What if I want to test my pipeline locally ? How would you do that ?
I need to understand what is preventing me to write my own pubsub unbounded source ? (I may not understand how Beam works under the hood, like how does it serialize user defined code to send it to the runner ?)
Tried to do something like that:
package pubsubio
import (
"context"
"fmt"
cloud_pubsub "cloud.google.com/go/pubsub"
"github.com/apache/beam/sdks/v2/go/pkg/beam"
"github.com/apache/beam/sdks/v2/go/pkg/beam/log"
"github.com/apache/beam/sdks/v2/go/pkg/beam/register"
"github.com/apache/beam/sdks/v2/go/pkg/beam/util/pubsubx"
)
func init() {
register.DoFn3x1[context.Context, string, func(*cloud_pubsub.Message), error](&readFn{})
register.Emitter1[*cloud_pubsub.Message]()
}
type ReadConfig struct {
ProjectID string
TopicName string
SubscriptionName string
}
func Read(
scope beam.Scope,
cfg ReadConfig,
) beam.PCollection {
scope = scope.Scope("pubsubio.Read")
col := beam.Create(scope, cfg.SubscriptionName)

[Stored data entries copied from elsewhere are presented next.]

Computed values

DFT-r2SCAN predicts that BO₅RuY (space group #2) has a heat of formation of -2.4 eV/atom.
DFT-r2SCAN gives Al₂LiMn (space group #225) a heat of formation of -0.2 eV/atom.
r2SCAN+rVV10 gives Cu₃FS (space group #11) a heat of formation of -0.5 eV/atom.
r2SCAN+U predicts that Li₂NiO₂ (space group #71) has a heat of formation of -1.7 eV/atom.
r2SCAN+U gives MoNi₃O₆ (space group #146) a heat of formation of -1.5 eV/atom.
DFT-r2SCAN gives B₂Co₅Si (space group #140) a heat of formation of -0.2 eV/atom.
DFT-r2SCAN gives Co₂FeMg (space group #166) a heat of formation of 0.1 eV/atom.
DFT-PBEsol gives H₃Pr (space group #12) a heat of formation of -0.6 eV/atom.
DFT-r2SCAN predicts that CaMgBe4P4 (space group P2/m) has a heat of formation of -0.7 eV/atom.
DFT-r2SCAN gives MoN₅Ti₃ (space group #12) a heat of formation of -1.5 eV/atom.
DFT-r2SCAN gives CCrGeMn₂ (space group #63) a heat of formation of -0.1 eV/atom.
r2SCAN+rVV10 gives Re3HSe4 (space group Cmcm) a heat of formation of -0.4 eV/atom.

Calculated properties

Formula	Space group	Case	Functional	Result
VSnS3Te	P3m1	-	optB88-vdW	DOS within ~0.4 eV of E_F 0.459 states/eV per atom; spin polarization P close to the Fermi level 66.93 %; max. atomic spin moment m_s 1.241 Bohr magnetons
Sn8Ge3Si5	No. 6	As atom occupying a Si lattice site (As_Si) (site 3 of 5), 1 in 10	HSE12s	DOS within ~0.4 eV of E_F 0.112 states/eV per atom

{"formula": "electron-impact cracking of Rh(PF3)3 gas to Rh(PF3)2⁺ + PF3 + 2e⁻", "xc": "PBE0-D3(BJ)//ωB97X-D3(BJ)", "remark": "not checked against measurements", "thermochemical threshold at 0 K [eV]": 8.93}
{"formula": "ion-pair production in the gas phase (e + Ga(NCO)2 → Ga(NCO)⁺ + NCO⁻ + e)", "xc": "CCSD(T)//ωB97X-D3(BJ)", "remark": "not checked against measurements", "thermochemical threshold at 0 K [eV]": 8.34}
{"formula": "electron-induced ion-pair dissociation of gaseous FeBr(CO) into CO⁺ and FeBr⁻", "xc": "PBE0-D3(BJ)//ωB97X-D3(BJ)", "remark": "not checked against measurements", "thermochemical threshold at 0 K [eV]": 14.13}
{"formula": "the gas-phase ion-pair formation e⁻ + Ru(CO)4 → Ru(CO)3⁻ + CO⁺ + e⁻", "xc": "r²SCAN-D4//ωB97X-D3(BJ)", "remark": "not checked against measurements", "thermochemical threshold at 0 K [eV]": 13.72}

First-principles data

With HSE, we obtain for the (1 1 0) surface of AuSb (Fm-3m) (8.0 Å slab) a work function of 4.7 eV.
Calculations on SrRh6As4 (P-6m2) with r²SCAN yield a lattice constant a of 7.242 Å and a lattice constant c of 3.836 Å. Experiment gives SrRh6As4 (P-6m2) a = 7.214, c = 3.823 Å (diffraction).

Calculated properties

* TiVRuSn [#216], (110) surface plane, film thickness 8.9 Å: vdW-DF-cx total magnetic moment per atom 0.7 μ_B/atom
* Cs₂MnBr₆, thin (111)-oriented layer, ca. 12 Å thick, in the ordered crystal's own setting, outermost Cs sites occupied by Rb: HSE06 hybrid DFT total magnetic moment per atom 0.3 μ_B/atom
* Ru₃PtGeSi₃, thin (110)-oriented layer, roughly 11 Å in thickness, outermost Si sites occupied by V: DFT (PBEsol) total magnetic moment per atom 0.1 μ_B/atom
* Rb₂PuCl₆ [#164], (101̄0) surface plane, film thickness 12.5 Å: DFT (PBEsol) total magnetic moment per atom 0.4 μ_B/atom
* NiBi₂O₆ [#136], (001) surface plane, film thickness 14.7 Å: DFT-LDA total magnetic moment per atom 0.1 μ_B/atom
* ZrNb₄Mn₅ [#123], (101) surface plane, film thickness 6.0 Å: DFT (PBEsol) total magnetic moment per atom 0.7 μ_B/atom
* PdNi₄ [#139]: HISS total magnetic moment per atom 0.8 μ_B/atom
* Co₃Si, thin (100)-oriented layer, thickness: approx. 8 Å: HSE06 hybrid DFT total magnetic moment per atom 1.2 μ_B/atom
* Fe₇Co₂Al₃ [#71]: DFT (PBEsol) total magnetic moment per atom 1.4 μ_B/atom
* Ag₂CrGaF₈ [#65]: HSE06 hybrid DFT total magnetic moment per atom 0.2 μ_B/atom
* CaMgRu₂O₆ [#149]: N12 (remark: not the ground state) total magnetic moment per atom 0.1 μ_B/atom
* Fe₄Co₃Pd [#141]: r2SCAN meta-GGA total magnetic moment per atom 2.3 μ_B/atom
* Co4NiCu2 [R3m], (11-20) surface, 4.9 Å film: r2SCAN+rVV10 total magnetic moment per atom 1.2 μ_B/atom
* CoPt₂Cu [#166]: DFT-LDA total magnetic moment per atom 0.6 μ_B/atom
* La₃CoGa₃Ge₂ [#189], (101̄0) surface plane, film thickness 6.2 Å: DFT (PBEsol) total magnetic moment per atom 0.0 μ_B/atom
* MoTlOCl₄ [#5], two-dimensional (2D) nanosheet, 2L: r2SCAN+rVV10 total magnetic moment per atom 0.1 μ_B/atom
* KOsOCl₄ [#2]: r2SCAN+D3(BJ) total magnetic moment per atom 0.1 μ_B/atom
* MnFe₃Co₁₀ [#6]: r2SCAN meta-GGA total magnetic moment per atom 2.2 μ_B/atom
* Ti₃WO₈ [#3]: DFT (PBEsol) total magnetic moment per atom 0.2 μ_B/atom
* Mn₃Fe₃Co [#160], (112̄0) surface plane, film thickness 4.9 Å: DFT (PBEsol) (remark: not the ground state; doubtful) total magnetic moment per atom 1.2 μ_B/atom
* TmVO4 [I41/amd], (100) surface, 7.1 Å film: DFT (PBEsol) total magnetic moment per atom 0.3 μ_B/atom
* Cs₂IrCl₄Br₂ [#139], (100) surface plane, film thickness 14.8 Å: HSE12 total magnetic moment per atom 0.1 μ_B/atom
* Co₂NiAl₃ [#156], (112̄0) surface plane, film thickness 4.0 Å: PBEsol+SOC total magnetic moment per atom 0.5 μ_B/atom
* CrNi5 [P-62m], (10-10) surface, 14.7 Å film: r2SCAN meta-GGA total magnetic moment per atom 1.0 μ_B/atom
* Cr₂Ga₂Se₅S [#8]: vdW-DF2 total magnetic moment per atom 0.6 μ_B/atom
* CrCo₃ [#221], (111) surface plane, film thickness 8.0 Å: DFT (PBEsol) (remark: doubtful) total magnetic moment per atom 0.3 μ_B/atom
* Ir8Co [I4/mmm], (100) surface, 8.0 Å film: r2SCAN+rVV10 total magnetic moment per atom 0.2 μ_B/atom
* full-Heusler Ni₂MnSn: r2SCAN meta-GGA total magnetic moment per atom 1.1 μ_B/atom; vs experimental value: saturation moment per atom = 1.012 μB (saturation magnetisation)
* Heusler TiFe₂Si, (110) surface plane, film thickness 4.0 Å: r2SCAN+SOC (remark: doubtful) total magnetic moment per atom 0.5 μ_B/atom
* MnFe3Ni [R3m], (11-20) surface, 6.1 Å film: DFT (PBEsol) (remark: doubtful) total magnetic moment per atom 1.5 μ_B/atom
* MnFe₂PtPd₂ [#2]: r2SCAN meta-GGA total magnetic moment per atom 1.9 μ_B/atom
* Cr₂Ga₂Se₃S₃ [#8]: r2SCAN+rVV10 total magnetic moment per atom 0.6 μ_B/atom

Formula & Method & Shortest distance across [Å] & Interface dipole [eV] \\
\hline
Fm-3m Al(111) on F-43m ErNiSb(110), fit 2 & r²SCAN+rVV10 & 2.30 & 0.487 \\
Fm-3m Ag(100) on P4/nmm CaHI(001), fit 2 & r²SCAN+rVV10 & 3.07 & 0.761 \\
film of HoTl(111) (Pm$\bar{3}$m) on zirconia(110) (P2$_{1}$/c) & r²SCAN+rVV10 & 2.17 & 0.576 \\
film of cadmium selenide (100) (F$\bar{4}$3m) on silicon(100) (Fd$\bar{3}$m) & r²SCAN+rVV10 & 2.27 & 0.513 \\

Co3Mn8Nb [P3m1]
functional: PBEsol
volume: 11.1 Å³/atom

rocksalt neptunium monosulfide, (001) biaxial strain, ε = +2.4%
functional: HSE12s
remark: doubtful: the cells may be in different spin or electronic states, so their differences needn't come from the stated change
volume: 22.6 Å³/atom

CdMg7O8 [R-3m]
functional: MACE-MPA-0 (machine-learned potential)
volume: 10.1 Å³/atom

zirconium dodecaboride [Fm-3m], (111) biaxial strain, ε = -1.2%
functional: HSE06
volume: 7.5 Å³/atom
measured: unstrained ZrB12 (Fm-3m): volume = 7.82 Å³/atom (293 K, diffraction)

AlInCaSe4 [I-4]
functional: HSE06
volume: 29.9 Å³/atom

PAt3 [R-3], (0001) biaxial strain, ε = +0.75%
functional: HSE06+D3(BJ)
volume: 37.1 Å³/atom

Al2NiNd [Cmcm], under uniaxial strain of -1% in the [001] direction
functional: PBEsol
volume: 18.2 Å³/atom

C18Br2F10N2S2 [P21/c], at p = 4 GPa
functional: rVV10
volume: 12.0 Å³/atom
measured: C18Br2F10N2S2 (P21/c) at ambient pressure: volume = 14.10 Å³/atom (110 K, diffraction)

Cu4Cl2IBr [I-4]
functional: HSE06
volume: 23.0 Å³/atom

Al3Ni4Ta [P4/mmm]
functional: r2SCAN
volume: 12.3 Å³/atom

C10H8Br2Fe [P21]
functional: HSE06+D3(BJ)
volume: 11.5 Å³/atom
measured: volume = 11.53 Å³/atom (100 K, diffraction)

lithium orthoantimonate [P-43n]
functional: r2SCAN
volume: 10.9 Å³/atom
measured: Li3SbO4 (P2/c): volume = 9.49 Å³/atom (293 K, diffraction)

ZnAg2S2 [P21/c]
functional: PBEsol
volume: 18.4 Å³/atom

Bi2Ir2O7 [Fd-3m], -0.8% uniaxial strain along [111]
functional: PET-MAD-S 1.6 (machine-learned potential)
volume: 12.6 Å³/atom

Ti8W [I4/mmm]
functional: PET-OMat-S (machine-learned potential)
volume: 17.1 Å³/atom

MgCd4Zn2Te7 [Imm2], -2% uniaxial strain along [100]
functional: PET-MAD-S 1.6 (machine-learned potential)
volume: 32.7 Å³/atom

Ni9Co2Fe [P4/mmm], at p = 4 GPa
functional: optPBE-vdW
volume: 10.8 Å³/atom

TaLaN2O [Fmmm], Fmmm input geometry
functional: r2SCAN
volume: 13.2 Å³/atom

Cu7Ir [P4/mmm]
functional: PBEsol
volume: 11.8 Å³/atom

AlPdMg2 [P4/mmm]
functional: mBEEF
volume: 16.7 Å³/atom

Al3CoAg2 [P4/mmm]
functional: MACE-MPA-0 (machine-learned potential)
volume: 14.7 Å³/atom

Nb10Ta [C2/m], at p = 5 GPa
functional: PBEsol
volume: 17.0 Å³/atom

carbon diselenide [P42/mnm], at p = 4 GPa
functional: optB88-vdW
volume: 23.0 Å³/atom

AuBe5-type Ni5U, (001) biaxial strain, ε = +1%
functional: MACE-MPA-0 (machine-learned potential)
volume: 13.1 Å³/atom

Simulation summary

PdCa3Ba (100) (space group No. 107), 11.4 Å thick film; rVV10 (remark: doubtful: it includes the strain energy of another functional's geometry); E_surf: 0.54 J/m2
FeTa3S6 (space group No. 182), manganese on the iron site (Mn_{Fe}), 1 in every 4 substituted; optPBE-vdW (remark: doubtful: it includes the strain energy of another functional's geometry); substitution energy E_sub: -0.71 eV
Hg7STe6 (space group No. 119); AM05; computed occupied-unoccupied gap: 0.000 eV
Y2SrF8 (space group No. 123), neutral fluorine self-interstitial (F_{i}), 33-atom host supercell, chemical potentials taken from the elemental phases; r2SCAN (remark: doubtful); E_f: 0.58 eV
Co2Sc7Se2 (space group No. 44), bismuth on the scandium site (Bi_{Sc}) (next to 3 Se), 1 in every 21 substituted; PET-OMat-S (machine-learned potential); substitution energy E_sub: 0.70 eV
InGa3P2Sb2 (space group P-4m2), neutral In-on-Ga antisite (next to 4 Sb), 32-atom cell; LDA; computed occupied-unoccupied gap: 0.000 eV
ZnAg4 (001) (space group No. 12), 9.0 Å thick film; HSEsol (remark: doubtful); electronic DOS in a window of about ±0.2 eV centered on the Fermi energy: 0.258 states/eV per atom
Pd2CuPt3Rh3Ti3 (space group No. 2); r2SCAN; polycrystalline shear wave velocity: 2.966 km/s; Debye characteristic temperature from elastic data: 405.9 K
RhRu5 (10-10) (space group No. 155), 8.1 Å thick film; PBEsol; E_surf: 3.74 J/m2
MoTiW2S8 (space group No. 25), arsenic on the sulfur site (As_{S}) (next to 2 Mo and 1 W), 1 in every 32 substituted; HSE06+D3(BJ) (remark: doubtful: it includes the strain energy of another functional's geometry); substitution energy E_sub: 2.33 eV
Au2SiTe4, slab model of the (101) surface, film thickness ~10 Å, plane indexed on the ordered lattice; PBEsol; electronic DOS in a window of about ±0.2 eV centered on the Fermi energy: 0.627 states/eV per atom
La6Ru2Zn (space group C2/m); optB88-vdW; electronic DOS in a window of about ±0.2 eV centered on the Fermi energy: 1.031 states/eV per atom
HgRb2O2 (110) (space group No. 139), 5.8 Å thick film; LDA (remark: doubtful: it includes the strain energy of another functional's geometry); E_surf: 0.25 J/m2
CdPb4S5 (001) (space group No. 87), 5.9 Å thick film; HSE06; average distance from each atom to its closest neighbor: 2.663 Å; height difference between the highest and lowest nuclei in the film: 3.422 Å; shortest interatomic distance: 2.590 Å
ordered SrSe0.75Te0.25 (space group No. 139); HSE06; calculated density: 4.554 g/cm3; average distance from each atom to its closest neighbor: 3.148 Å; unit cell dimension a: 6.394 Å; lattice parameter c: 12.75 Å; mean nearest-neighbour (NN) distance of strontium for a coordination number of 6: 3.195 Å
ordered In0.5Ga0.5S (100) (space group No. 11), 12.7 Å thick film; r2SCAN; ionization potential: 5.30 eV
GaSb (11-20) (space group No. 166), 8.7 Å thick film; HSE12s; computed direct gap Eg,dir: 1.147 eV [lab value: bulk GaSb (sphalerite, F-43m): band gap = 0.68 eV (298 K)]
Sc4CBi2 (space group I4/mmm); HSE06; computed energy gap: 0.00 eV
Zr6B2CS3 (space group C2/m), (100) surface, 7.5 Å film; PBEsol; vacuum work function: 3.70 eV
bcc Ta; AM05; electronic DOS in a window of about ±0.4 eV centered on the Fermi energy: 1.310 states/eV per atom
CoAsO4 (space group Pnc2); HSE06; computed max. energy gap near EF: 3.300 eV; computed occupied-unoccupied gap: 3.300 eV
Ga2Cu2ScMg (11-20) (space group No. 164), 10.6 Å thick film; HISS+SOC; vacuum work function: 4.22 eV
Cu2NiPd (11-20) (space group No. 166), 6.5 Å thick film; HSE06; computed energy gap: 0.00 eV
SrSiV2O8 (10-10) (space group No. 147), 4.6 Å thick film; HISS; electron affinity (EA): 4.54 eV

Compound & Space group & System & Theory & Electron affinity [eV] \\
\hline
HgP$_{2}$ & R3m & (0001) facet, top layer Hg, then P, from the bulk band edges & hybrid DFT (HSE06) & 4.35 \\
Sc$_{7}$BCl$_{12}$ & R3 & (21$\bar{3}$1) facet, top layer Cl, then ScCl, from the bulk band edges & DFT (r2SCAN) & 2.83 \\
AgHfO(PO$_{4}$) & C2/c & (11$\bar{1}$) facet, top layer O, then Hf, from the bulk band edges & hybrid DFT (HSE06) & 2.98 \\
MgAlO(PO$_{4}$) & P2$_{1}$/c & (100) facet, top layer Mg, then O, from the bulk band edges & hybrid DFT (HSE06) & 1.39 \\
Ba$_{2}$UO$_{2}$(PO$_{4}$)$_{2}$ & P$\bar{1}$ & (111) facet, top layer 2 O, then 4 O, from the bulk band edges & DFT (r2SCAN) & 4.64 \\
Ba2TeSe & R-3m & (10-11) surface, ending in half a plane of Se over Ba, from the bulk band edges & r²SCAN+rVV10 & 2.97 \\
CsP7 & Pbcm & (100) surface, ending in P over 2 P, from the bulk band edges & r²SCAN+rVV10 & 3.35 \\
Cs3AlP2 & P21/c & (10-1) surface, ending in Cs over Cs and 2 Cs, from the bulk band edges & r²SCAN+rVV10 & 0.45 \\
RbMg(CO$_{3}$)F & P$\bar{6}$2m & (0001) facet, top layer RbF, then MgCO$_{3}$, from the bulk band edges & DFT (r2SCAN) & -0.82 \\
Na$_{2}$Mn(NH$_{2}$)$_{4}$ & P2$_{1}$/c & (010) facet, top layer half a layer of H, then H, H, N, H, N, Na, H, Mn, N, NaH, H, N, H, H, N, H, NaH, N, Mn, H, Na, N, H, N, H, H, 2 H and H, from the bulk band edges & DFT (r2SCAN) & 1.67 \\
Cu$_{2}$InAlSe$_{3}$S & P1 & (010) facet, top layer Cu, then Se, from the bulk band edges & hybrid DFT (HSE06) & 4.23 \\
NaBeAs & P6$_{3}$/mmc & (0001) facet, top layer half a layer of Na, then BeAs, from the bulk band edges & DFT (r2SCAN) & 0.19 \\
GaCrSnO$_{6}$ & P4$_{2}$nm & (110) facet, top layer O, then 2 O, from the bulk band edges & DFT (r2SCAN) & 6.53 \\
bismuth oxyselenide & I4/mmm & (101) facet, top layer Bi, then O, from the bulk band edges & DFT (r2SCAN) & 3.49 \\
InGeS$_{3}$ & P$\bar{3}$1m & (10$\bar{1}$3) facet, top layer S, then S, Ge (out of GeS), S (out of GeS), In, S and S, from the bulk band edges & hybrid DFT (HSE06) & 4.70 \\
NaLi$_{3}$BaB$_{6}$O$_{12}$ & R$\bar{3}$ & (10$\bar{1}$1) facet, top layer O, then Li, B, O, O and 2 O, from the bulk band edges & DFT (r2SCAN) & 1.00 \\
SrLaO$_{2}$(O$_{2}$) & Cm & (110) facet, top layer La, then O, from the bulk band edges & DFT (r2SCAN) & 2.35 \\
marcasite LiO2 & Pnnm & (001) surface, ending in LiO2 over LiO2, from the bulk band edges & hybrid DFT (HSE06) & 3.71 \\
BaSrSnSe$_{4}$ & Ama2 & (010) facet, top layer half a layer of Ba, then Se, from the bulk band edges & r²SCAN+rVV10 & 2.18 \\
GeSbTe3 & R-3 & (0001) surface, ending in 3 Te over Ge, from the bulk band edges & r²SCAN+rVV10 & 4.37 \\
Mg2TaN3 & Cmc21 & (010) surface, ending in Mg2TaN3 over Mg2TaN3, from the bulk band edges & hybrid DFT (HSE06) & 0.83 \\
half-Heusler TiIrSb & F$\bar{4}$3m & (110) facet, top layer TiIrSb, then TiIrSb, from the bulk band edges & DFT (r2SCAN) & 3.48 \\
hocartite (Ag$_{2}$FeSnS$_{4}$) & - & (001) facet, top layer half a layer of Ag, then 2 S, pattern: 1 of 2 that end so, from the bulk band edges & hybrid DFT (HSE06) & 4.00 \\
C7H7NO5U & P-1 & (01-2) surface, ending in H (out of O2H3) over O2H2 (out of O2H3) and C, from the bulk band edges & hybrid DFT (HSE06) & 3.42 \\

{"compound": "Mo4InGaC2", "space_group": "P-6m2", "method": "DFT-r2SCAN", "elastic stiffness C11 [GPa]": 300, "elastic stiffness C12 [GPa]": 103, "elastic stiffness C13 [GPa]": 161, "elastic stiffness C33 [GPa]": 302, "elastic stiffness C44 [GPa]": 108}
{"compound": "Pt₂Ti₃Si₃", "space_group": "Cmcm, #63", "method": "DFT-r2SCAN", "color coordinate L*": 76, "color coordinate a*": 2, "b* value": 2, "C* value in CIELAB color space": 3}
{"compound": "C₂₄H₂₃BrO₃", "space_group": "P1, #1", "method": "r2SCAN+rVV10", "⟨V_Bader⟩(C) [Å3]": 9.8, "⟨V_Bader⟩(H) [Å3]": 6.7, "⟨V_Bader⟩(O) [Å3]": 15.0, "⟨V_Bader⟩(Br) [Å3]": 38.1}
{"compound": "SrEu₂P₂O₈", "space_group": "R3̄m, #166", "method": "DFT-r2SCAN", "magnetic polarization J [T]": 0.99}
{"compound": "Ti₃FeTe₆", "space_group": "R3̄, #148", "method": "DFT-r2SCAN", "net spin moment [μ_B/atom]": 0.20}
{"compound": "Ni₃Ti₂Mg", "space_group": "P4/mmm, #123", "method": "DFT-r2SCAN", "volume-normalised absorption cross-section of a small spherical particle in water over 400–700 nm [μm²/μm³]": 12, "volume-normalised absorption cross-section of a small spherical particle in water over 700–1350 nm [μm²/μm³]": 8.1}
{"compound": "C₁₀H₁₈N₂O₅", "space_group": "P2₁, #4", "method": "r2SCAN+rVV10", "theoretical min. direct gap [eV]": 5.33}
{"compound": "Ba2Rh2Ir3B4", "space_group": "Fmmm", "method": "DFT-r2SCAN", "average imaginary part of the interband relative permittivity (800–2500 nm)": 20}
{"compound": "K2BaHgCl6", "space_group": "R3", "method": "r2SCAN+rVV10", "me* [m₀]": 1.20}
{"compound": "C12H16K2MgN12O16", "space_group": "C2/m", "method": "r2SCAN+rVV10", "V/N [A^3/atom]": 9.5}
{"compound": "C₇H₈N₂O₃S", "space_group": "P1̄, #2", "method": "r2SCAN+rVV10", "effective mass of electrons at an angle of 3° to the crystallographic a axis [m₀]": 3.2, "me* at 4° from c [m₀]": 26, "effective electron mass at 2° to the b* axis [m₀]": 37}
{"compound": "Sc3MgZn", "space_group": "Cmcm", "method": "DFT-r2SCAN", "V/N [A^3/atom]": 21.6}
{"compound": "Ir3ZnB2", "space_group": "Pmma", "method": "DFT-r2SCAN", "avg. Bader charge (Ir) [e]": -0.36, "avg. Bader charge (Zn) [e]": 0.57, "avg. Bader charge (B) [e]": 0.25}
{"compound": "UCl₃·6H₂O", "space_group": "P2/c, #13", "method": "r2SCAN+rVV10 shifted to the HSE06 gap", "photon energy at which the direct absorption coefficient reaches 1 μm⁻¹ [eV]": 3.01, "theoretical absorption onset energy minus bandgap [eV]": 0.20, "photon energy at which the direct absorption coefficient reaches 10 μm⁻¹ [eV]": 3.82, "direct absorption coefficient at 589 nm [per μm]": 0.00, "photovoltaic efficiency limit of a 0.5 μm film from direct optical transitions [%]": 2.8}
{"compound": "NiAg₃Br₂F₆", "space_group": "C2/m, #12", "method": "r2SCAN+U", "NN Ni–F separation [Å]": 1.78, "NN Ag–F separation [Å]": 2.18, "NN Ag–Br separation [Å]": 2.56}
{"compound": "CsBC₄N₄", "space_group": "I4₁/a, #88", "method": "DFT-r2SCAN", "electron density-of-states effective mass [m₀]": 16, "Nc at room temperature [per cm³]": 1.7e+21, "splitting between the lowest and second-lowest conduction bands [eV]": 0.00, "mh* [m₀]": 14, "hole density-of-states effective mass [m₀]": 14, "effective DOS Nv (T = 300 K) [per cm³]": 1.3e+21}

* CoNi7 [Fm-3m], -1.5% biaxial strain in the (001) plane: LDA net magnetic moment μ 0.73 μB per atom
* trigonal Fe₂SrBa₃Se₉ [P3m1]: HSE06 (remark: not the ground state) net magnetic moment μ 0.01 μB per atom
* orthorhombic V₂SrBa₃O₈ [Amm2]: r2SCAN net magnetic moment μ 0.14 μB per atom
* tetragonal Al₃Cu₆NbTi₂ [P4/mmm]: PBEsol net magnetic moment μ 0.09 μB per atom
* hexagonal PdCo₃ [P-6m2]: r2SCAN+rVV10 net magnetic moment μ 1.46 μB per atom
* tetragonal Ni₃FeCr₂ [P4/mmm]: LDA net magnetic moment μ 0.48 μB per atom
* TmAgSe2 [P-421m]: HSE12 net magnetic moment μ 0.50 μB per atom
* NpAl2 [Fd-3m]: LDA net magnetic moment μ 1.33 μB per atom; vs lab value: saturation moment per atom 0.533 μB (0 K)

First-principles data

| Compound | Symmetry | Case | Theory | Result |
|---|---|---|---|---|
| LaB$_2$C$_4$ | Pm, No. 6 | - | r²SCAN | mass density 4.33 g/cm³; cohesive energy of the solid 6.98 eV per atom; total DOS at the Fermi energy 0.123 per eV per atom |
| Rb$_3$AsSe$_4$ | R3c, No. 161 | temperature: 300 | r²SCAN | lattice contribution to the thermal conductivity at 300 K, maximized over direction (Boltzmann equation, r2SCAN functional) 0.28 W m-1 K-1; average lattice thermal conductivity κ$_L$ at 300 K without isotope scattering (Boltzmann transport equation, r2SCAN) 0.27 W m-1 K-1; mode-averaged phonon linewidth normalized by frequency at 300 K with the r2SCAN meta-GGA 7.4 %; off-diagonal share of κ$_{lat}$ at 300 K with the r2SCAN meta-GGA 52 %; four-phonon scattering fraction for heat-carrying modes at 300 K from the Boltzmann transport equation with r2SCAN 22 %; phonon mean free path at 50% cumulative lattice thermal conductivity at 300 K (BTE, r2SCAN) 1.3 nm |
| GaY$_3$O$_6$ | Cmc2$_1$, No. 36 | - | r2SCAN, averaged at 300 K | ⟨m$_h$*⟩ 2.23 m_0 |
| CuLi$_2$As | F$\bar{4}$3m, No. 216 | - | DD-r2SCANH with spin-orbit coupling | E$_g$^dir − E$_g$ (DD-r2SCANH) 0.00 eV |
| Mo6IrSi | Pm-3 | compare: mixture | GGA-PBEsol | electronic band gap from the PBE functional revised for solids (PBEsol) 0.00 eV |
| Sc2NF2 | P-3m1 | - | GGA-PBEsol | intrinsic resistivity at 300 K 24.2 μΩ·cm |
| CrAgGeS$_4$ | C2/m, No. 12 | - | r2SCANh | electronic band gap (r2SCANh hybrid meta-GGA) 2.26 eV; minimum direct gap minus fundamental gap from r2SCANh 0.00 eV |
| TaO$_5$As | P2$_1$/c, No. 14 | - | r²SCAN | ion-clamped dielectric constant 3.62; lowest optical phonon frequency at Γ 45 1/cm; highest phonon frequency at Γ with the non-analytical term correction 1061 1/cm; average frequency ω$_{avg}$ of the polar lattice vibrations 206 1/cm |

return beam.ParDo(scope, newReadFn(cfg.ProjectID, cfg.TopicName), col)
}
type readFn struct {
pubsubFn
TopicName string
}
func newReadFn(projectID, topicName string) *readFn {
return &readFn{
pubsubFn: pubsubFn{
ProjectID: projectID,
},
TopicName: topicName,
}
}
func (fn *readFn) ProcessElement(
ctx context.Context,
subscriptionName string,
emit func(message *cloud_pubsub.Message),
) error {
log.Info(ctx, "[pubsubio.ProcessElement] Reading from pubsub")
_, err := pubsubx.EnsureTopic(ctx, fn.client, fn.TopicName)
if err != nil {
return fmt.Errorf("cannot get topic: %w", err)
}
sub, err := pubsubx.EnsureSubscription(ctx, fn.client, fn.TopicName, subscriptionName)
if err != nil {
return fmt.Errorf("cannot get subscription: %w", err)
}
return sub.Receive(ctx, func(ctx context.Context, message *cloud_pubsub.Message) {
emit(message)
log.Debugf(ctx, "[pubsubio.ProcessElement] Emit msg: %s", message.ID)
message.Ack()
})
}
So basically I created a Read fn that never return, but the rest of my pipeline is never triggered (I must miss something)
Upvotes: 2
Views: 126